Search the records below for the string "uniaxial" and copy each line where it turns up.

= = = = = = =

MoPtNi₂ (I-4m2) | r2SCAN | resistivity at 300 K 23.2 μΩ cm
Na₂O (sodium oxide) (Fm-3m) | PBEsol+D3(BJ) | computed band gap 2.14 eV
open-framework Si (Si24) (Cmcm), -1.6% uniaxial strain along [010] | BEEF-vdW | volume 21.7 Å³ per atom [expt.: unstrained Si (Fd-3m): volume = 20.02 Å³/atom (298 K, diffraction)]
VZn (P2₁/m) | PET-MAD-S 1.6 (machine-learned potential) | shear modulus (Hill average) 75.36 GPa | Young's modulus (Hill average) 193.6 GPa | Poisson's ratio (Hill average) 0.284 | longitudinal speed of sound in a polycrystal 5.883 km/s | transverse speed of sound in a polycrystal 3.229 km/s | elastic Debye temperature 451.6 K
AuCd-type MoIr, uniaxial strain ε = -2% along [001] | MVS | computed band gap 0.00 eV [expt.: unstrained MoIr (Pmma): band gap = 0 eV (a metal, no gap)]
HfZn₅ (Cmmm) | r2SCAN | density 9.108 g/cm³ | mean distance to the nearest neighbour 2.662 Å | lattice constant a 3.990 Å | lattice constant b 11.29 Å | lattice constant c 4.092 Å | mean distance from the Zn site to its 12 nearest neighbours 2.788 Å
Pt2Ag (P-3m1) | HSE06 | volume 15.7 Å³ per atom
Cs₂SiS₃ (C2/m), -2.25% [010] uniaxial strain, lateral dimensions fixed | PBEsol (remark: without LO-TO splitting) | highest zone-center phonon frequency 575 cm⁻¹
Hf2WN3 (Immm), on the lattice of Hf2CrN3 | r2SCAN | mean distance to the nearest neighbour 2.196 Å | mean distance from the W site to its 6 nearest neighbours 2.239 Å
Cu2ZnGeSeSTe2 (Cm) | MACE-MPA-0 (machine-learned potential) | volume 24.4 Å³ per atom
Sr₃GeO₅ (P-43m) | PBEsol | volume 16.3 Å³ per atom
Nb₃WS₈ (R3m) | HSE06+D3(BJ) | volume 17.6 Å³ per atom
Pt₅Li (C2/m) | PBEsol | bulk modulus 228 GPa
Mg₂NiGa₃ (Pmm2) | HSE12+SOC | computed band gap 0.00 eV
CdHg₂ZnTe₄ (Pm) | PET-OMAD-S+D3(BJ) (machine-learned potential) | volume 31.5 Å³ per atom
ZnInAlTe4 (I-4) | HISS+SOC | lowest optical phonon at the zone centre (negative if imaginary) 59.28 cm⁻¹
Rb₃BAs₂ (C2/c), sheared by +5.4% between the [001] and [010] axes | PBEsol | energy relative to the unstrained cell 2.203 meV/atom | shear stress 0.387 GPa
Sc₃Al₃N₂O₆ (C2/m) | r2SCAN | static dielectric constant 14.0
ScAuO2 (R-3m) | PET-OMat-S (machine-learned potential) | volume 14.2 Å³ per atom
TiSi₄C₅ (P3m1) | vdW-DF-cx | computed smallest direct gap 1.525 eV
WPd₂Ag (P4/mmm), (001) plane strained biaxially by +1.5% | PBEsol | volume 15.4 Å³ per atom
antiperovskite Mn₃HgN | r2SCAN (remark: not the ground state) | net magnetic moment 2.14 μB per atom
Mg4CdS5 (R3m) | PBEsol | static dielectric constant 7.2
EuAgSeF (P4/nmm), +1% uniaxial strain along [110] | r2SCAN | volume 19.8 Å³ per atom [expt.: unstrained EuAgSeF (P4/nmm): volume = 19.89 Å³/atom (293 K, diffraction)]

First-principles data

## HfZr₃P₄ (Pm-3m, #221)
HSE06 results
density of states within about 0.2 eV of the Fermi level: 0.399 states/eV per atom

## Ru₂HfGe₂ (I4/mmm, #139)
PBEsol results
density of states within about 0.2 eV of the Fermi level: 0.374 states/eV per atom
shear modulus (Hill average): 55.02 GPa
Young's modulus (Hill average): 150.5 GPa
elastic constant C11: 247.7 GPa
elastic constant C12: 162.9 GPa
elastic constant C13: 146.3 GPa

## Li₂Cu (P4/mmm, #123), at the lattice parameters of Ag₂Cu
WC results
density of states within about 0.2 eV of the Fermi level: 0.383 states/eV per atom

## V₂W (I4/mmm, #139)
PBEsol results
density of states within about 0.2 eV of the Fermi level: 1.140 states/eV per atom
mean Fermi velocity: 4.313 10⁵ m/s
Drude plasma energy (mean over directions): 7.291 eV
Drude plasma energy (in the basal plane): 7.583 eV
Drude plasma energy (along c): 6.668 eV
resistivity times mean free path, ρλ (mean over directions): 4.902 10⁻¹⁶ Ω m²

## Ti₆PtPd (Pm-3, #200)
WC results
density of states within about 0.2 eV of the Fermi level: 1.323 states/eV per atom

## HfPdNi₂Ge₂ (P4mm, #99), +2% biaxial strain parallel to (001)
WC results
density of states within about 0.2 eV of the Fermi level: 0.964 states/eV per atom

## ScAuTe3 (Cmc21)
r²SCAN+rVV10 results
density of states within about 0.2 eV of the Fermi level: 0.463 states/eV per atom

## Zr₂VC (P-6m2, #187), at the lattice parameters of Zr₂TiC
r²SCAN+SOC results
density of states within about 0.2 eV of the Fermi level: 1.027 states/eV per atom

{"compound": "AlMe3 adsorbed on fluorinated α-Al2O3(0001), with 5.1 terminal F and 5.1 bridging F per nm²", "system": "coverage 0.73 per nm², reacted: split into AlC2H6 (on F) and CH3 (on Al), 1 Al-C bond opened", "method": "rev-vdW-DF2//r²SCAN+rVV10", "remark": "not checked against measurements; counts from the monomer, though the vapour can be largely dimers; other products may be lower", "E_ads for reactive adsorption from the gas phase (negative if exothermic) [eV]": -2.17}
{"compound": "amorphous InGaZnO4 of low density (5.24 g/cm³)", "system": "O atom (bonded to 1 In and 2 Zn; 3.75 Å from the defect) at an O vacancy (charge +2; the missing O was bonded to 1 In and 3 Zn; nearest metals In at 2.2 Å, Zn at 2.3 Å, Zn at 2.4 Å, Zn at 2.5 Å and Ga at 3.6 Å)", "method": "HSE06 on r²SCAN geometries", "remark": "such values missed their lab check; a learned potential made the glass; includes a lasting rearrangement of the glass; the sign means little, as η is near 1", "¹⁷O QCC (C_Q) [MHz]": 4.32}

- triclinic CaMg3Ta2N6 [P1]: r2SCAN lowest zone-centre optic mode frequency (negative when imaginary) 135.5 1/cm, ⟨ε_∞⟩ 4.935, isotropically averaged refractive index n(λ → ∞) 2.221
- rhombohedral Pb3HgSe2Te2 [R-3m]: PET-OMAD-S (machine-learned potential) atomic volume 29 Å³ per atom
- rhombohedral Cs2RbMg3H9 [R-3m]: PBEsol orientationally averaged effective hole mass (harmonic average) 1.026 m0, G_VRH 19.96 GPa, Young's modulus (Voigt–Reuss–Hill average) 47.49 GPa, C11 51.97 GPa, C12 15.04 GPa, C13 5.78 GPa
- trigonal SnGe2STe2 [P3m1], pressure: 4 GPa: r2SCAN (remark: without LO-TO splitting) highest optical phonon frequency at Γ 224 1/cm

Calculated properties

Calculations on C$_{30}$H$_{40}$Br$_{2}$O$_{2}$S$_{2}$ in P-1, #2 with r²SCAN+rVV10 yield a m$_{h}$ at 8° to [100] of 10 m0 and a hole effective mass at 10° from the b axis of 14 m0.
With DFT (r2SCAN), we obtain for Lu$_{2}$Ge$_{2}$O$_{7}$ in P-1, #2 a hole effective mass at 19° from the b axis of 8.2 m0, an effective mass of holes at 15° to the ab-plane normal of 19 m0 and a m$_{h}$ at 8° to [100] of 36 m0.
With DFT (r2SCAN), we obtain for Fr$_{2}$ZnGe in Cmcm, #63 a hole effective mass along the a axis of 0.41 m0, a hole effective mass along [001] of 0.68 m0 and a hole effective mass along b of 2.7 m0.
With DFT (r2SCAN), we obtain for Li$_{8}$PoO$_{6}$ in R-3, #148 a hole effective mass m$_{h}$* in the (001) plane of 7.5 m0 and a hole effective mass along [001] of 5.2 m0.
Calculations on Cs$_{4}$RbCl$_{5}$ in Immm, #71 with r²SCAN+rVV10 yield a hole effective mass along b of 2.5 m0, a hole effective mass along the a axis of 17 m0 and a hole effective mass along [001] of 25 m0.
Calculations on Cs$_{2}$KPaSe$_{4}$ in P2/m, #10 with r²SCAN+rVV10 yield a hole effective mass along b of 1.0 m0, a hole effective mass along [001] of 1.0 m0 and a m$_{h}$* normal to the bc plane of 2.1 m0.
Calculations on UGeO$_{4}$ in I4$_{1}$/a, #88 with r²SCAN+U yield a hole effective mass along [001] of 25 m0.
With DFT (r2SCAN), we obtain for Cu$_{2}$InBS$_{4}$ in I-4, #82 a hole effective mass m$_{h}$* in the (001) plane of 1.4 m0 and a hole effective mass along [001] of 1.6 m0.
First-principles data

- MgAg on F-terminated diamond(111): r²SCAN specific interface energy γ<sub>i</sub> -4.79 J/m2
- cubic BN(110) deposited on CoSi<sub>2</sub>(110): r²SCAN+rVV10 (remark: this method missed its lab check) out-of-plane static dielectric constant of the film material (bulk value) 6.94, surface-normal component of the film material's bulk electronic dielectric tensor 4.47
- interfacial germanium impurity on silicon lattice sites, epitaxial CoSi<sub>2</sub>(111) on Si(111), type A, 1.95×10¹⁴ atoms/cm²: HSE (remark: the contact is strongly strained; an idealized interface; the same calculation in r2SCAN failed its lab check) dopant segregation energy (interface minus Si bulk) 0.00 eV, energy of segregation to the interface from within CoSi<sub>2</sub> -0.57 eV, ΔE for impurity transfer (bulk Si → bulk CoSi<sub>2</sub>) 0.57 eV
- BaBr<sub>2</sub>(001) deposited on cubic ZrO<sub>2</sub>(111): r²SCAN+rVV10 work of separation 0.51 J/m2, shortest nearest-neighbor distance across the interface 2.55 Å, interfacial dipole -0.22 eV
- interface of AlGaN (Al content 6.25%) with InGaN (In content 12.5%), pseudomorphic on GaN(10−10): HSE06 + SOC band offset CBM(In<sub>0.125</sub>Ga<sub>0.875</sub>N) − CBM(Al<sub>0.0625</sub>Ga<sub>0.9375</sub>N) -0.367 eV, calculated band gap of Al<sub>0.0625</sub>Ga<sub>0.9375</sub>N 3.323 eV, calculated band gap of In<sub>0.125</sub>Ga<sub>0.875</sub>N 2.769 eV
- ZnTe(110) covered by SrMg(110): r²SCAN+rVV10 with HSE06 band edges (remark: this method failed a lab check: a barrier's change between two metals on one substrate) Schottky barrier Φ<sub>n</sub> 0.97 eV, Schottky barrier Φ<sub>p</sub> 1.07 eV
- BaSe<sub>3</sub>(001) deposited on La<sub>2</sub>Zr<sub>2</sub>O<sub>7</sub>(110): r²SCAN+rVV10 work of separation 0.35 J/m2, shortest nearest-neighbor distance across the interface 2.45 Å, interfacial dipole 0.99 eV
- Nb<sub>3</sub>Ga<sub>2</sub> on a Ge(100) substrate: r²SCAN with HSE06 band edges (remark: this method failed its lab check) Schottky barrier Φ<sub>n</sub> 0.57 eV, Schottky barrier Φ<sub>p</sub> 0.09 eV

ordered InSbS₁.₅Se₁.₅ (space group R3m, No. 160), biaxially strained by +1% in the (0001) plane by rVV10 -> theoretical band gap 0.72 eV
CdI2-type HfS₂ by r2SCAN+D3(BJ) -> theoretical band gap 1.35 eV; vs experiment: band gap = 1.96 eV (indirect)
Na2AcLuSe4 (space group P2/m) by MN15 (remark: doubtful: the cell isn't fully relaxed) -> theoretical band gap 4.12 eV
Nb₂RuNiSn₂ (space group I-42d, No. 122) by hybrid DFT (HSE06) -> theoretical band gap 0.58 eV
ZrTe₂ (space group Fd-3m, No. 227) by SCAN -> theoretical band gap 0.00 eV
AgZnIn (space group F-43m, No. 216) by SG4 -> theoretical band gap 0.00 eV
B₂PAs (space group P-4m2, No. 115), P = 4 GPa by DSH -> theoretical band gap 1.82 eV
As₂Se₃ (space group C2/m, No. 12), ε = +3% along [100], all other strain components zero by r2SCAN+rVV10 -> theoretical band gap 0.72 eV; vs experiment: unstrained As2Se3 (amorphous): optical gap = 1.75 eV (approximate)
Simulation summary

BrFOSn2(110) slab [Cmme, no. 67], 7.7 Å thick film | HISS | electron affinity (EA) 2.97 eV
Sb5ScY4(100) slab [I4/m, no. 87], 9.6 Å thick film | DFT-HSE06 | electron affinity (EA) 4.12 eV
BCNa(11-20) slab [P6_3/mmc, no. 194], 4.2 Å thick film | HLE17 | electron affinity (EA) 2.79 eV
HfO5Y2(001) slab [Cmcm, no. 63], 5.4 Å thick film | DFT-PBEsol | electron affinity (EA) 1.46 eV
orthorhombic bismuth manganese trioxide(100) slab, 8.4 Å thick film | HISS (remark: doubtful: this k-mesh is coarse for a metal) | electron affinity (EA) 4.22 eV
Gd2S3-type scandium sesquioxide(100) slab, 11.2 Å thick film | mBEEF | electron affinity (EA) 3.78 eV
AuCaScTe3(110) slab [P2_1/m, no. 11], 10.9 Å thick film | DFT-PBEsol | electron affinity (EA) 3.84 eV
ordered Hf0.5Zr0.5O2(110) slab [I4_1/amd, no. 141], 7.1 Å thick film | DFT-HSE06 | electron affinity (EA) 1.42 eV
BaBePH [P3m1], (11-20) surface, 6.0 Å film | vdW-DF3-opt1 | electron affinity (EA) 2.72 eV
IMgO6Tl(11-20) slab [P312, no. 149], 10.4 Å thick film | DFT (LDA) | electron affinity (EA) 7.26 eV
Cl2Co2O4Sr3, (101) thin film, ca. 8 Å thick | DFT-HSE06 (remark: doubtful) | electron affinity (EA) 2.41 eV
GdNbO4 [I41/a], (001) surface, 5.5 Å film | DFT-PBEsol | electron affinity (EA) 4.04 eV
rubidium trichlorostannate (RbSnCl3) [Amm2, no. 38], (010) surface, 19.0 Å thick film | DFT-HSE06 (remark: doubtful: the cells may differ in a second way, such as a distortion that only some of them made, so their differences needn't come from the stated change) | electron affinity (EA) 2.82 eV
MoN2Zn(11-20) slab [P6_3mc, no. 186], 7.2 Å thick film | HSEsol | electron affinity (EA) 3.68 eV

= = = = = = =

- SOLUTION TO THIS PROBLEM:
open-framework Si (Si24) (Cmcm), -1.6% uniaxial strain along [010] | BEEF-vdW | volume 21.7 Å³ per atom [expt.: unstrained Si (Fd-3m): volume = 20.02 Å³/atom (298 K, diffraction)]
AuCd-type MoIr, uniaxial strain ε = -2% along [001] | MVS | computed band gap 0.00 eV [expt.: unstrained MoIr (Pmma): band gap = 0 eV (a metal, no gap)]
Cs₂SiS₃ (C2/m), -2.25% [010] uniaxial strain, lateral dimensions fixed | PBEsol (remark: without LO-TO splitting) | highest zone-center phonon frequency 575 cm⁻¹
EuAgSeF (P4/nmm), +1% uniaxial strain along [110] | r2SCAN | volume 19.8 Å³ per atom [expt.: unstrained EuAgSeF (P4/nmm): volume = 19.89 Å³/atom (293 K, diffraction)]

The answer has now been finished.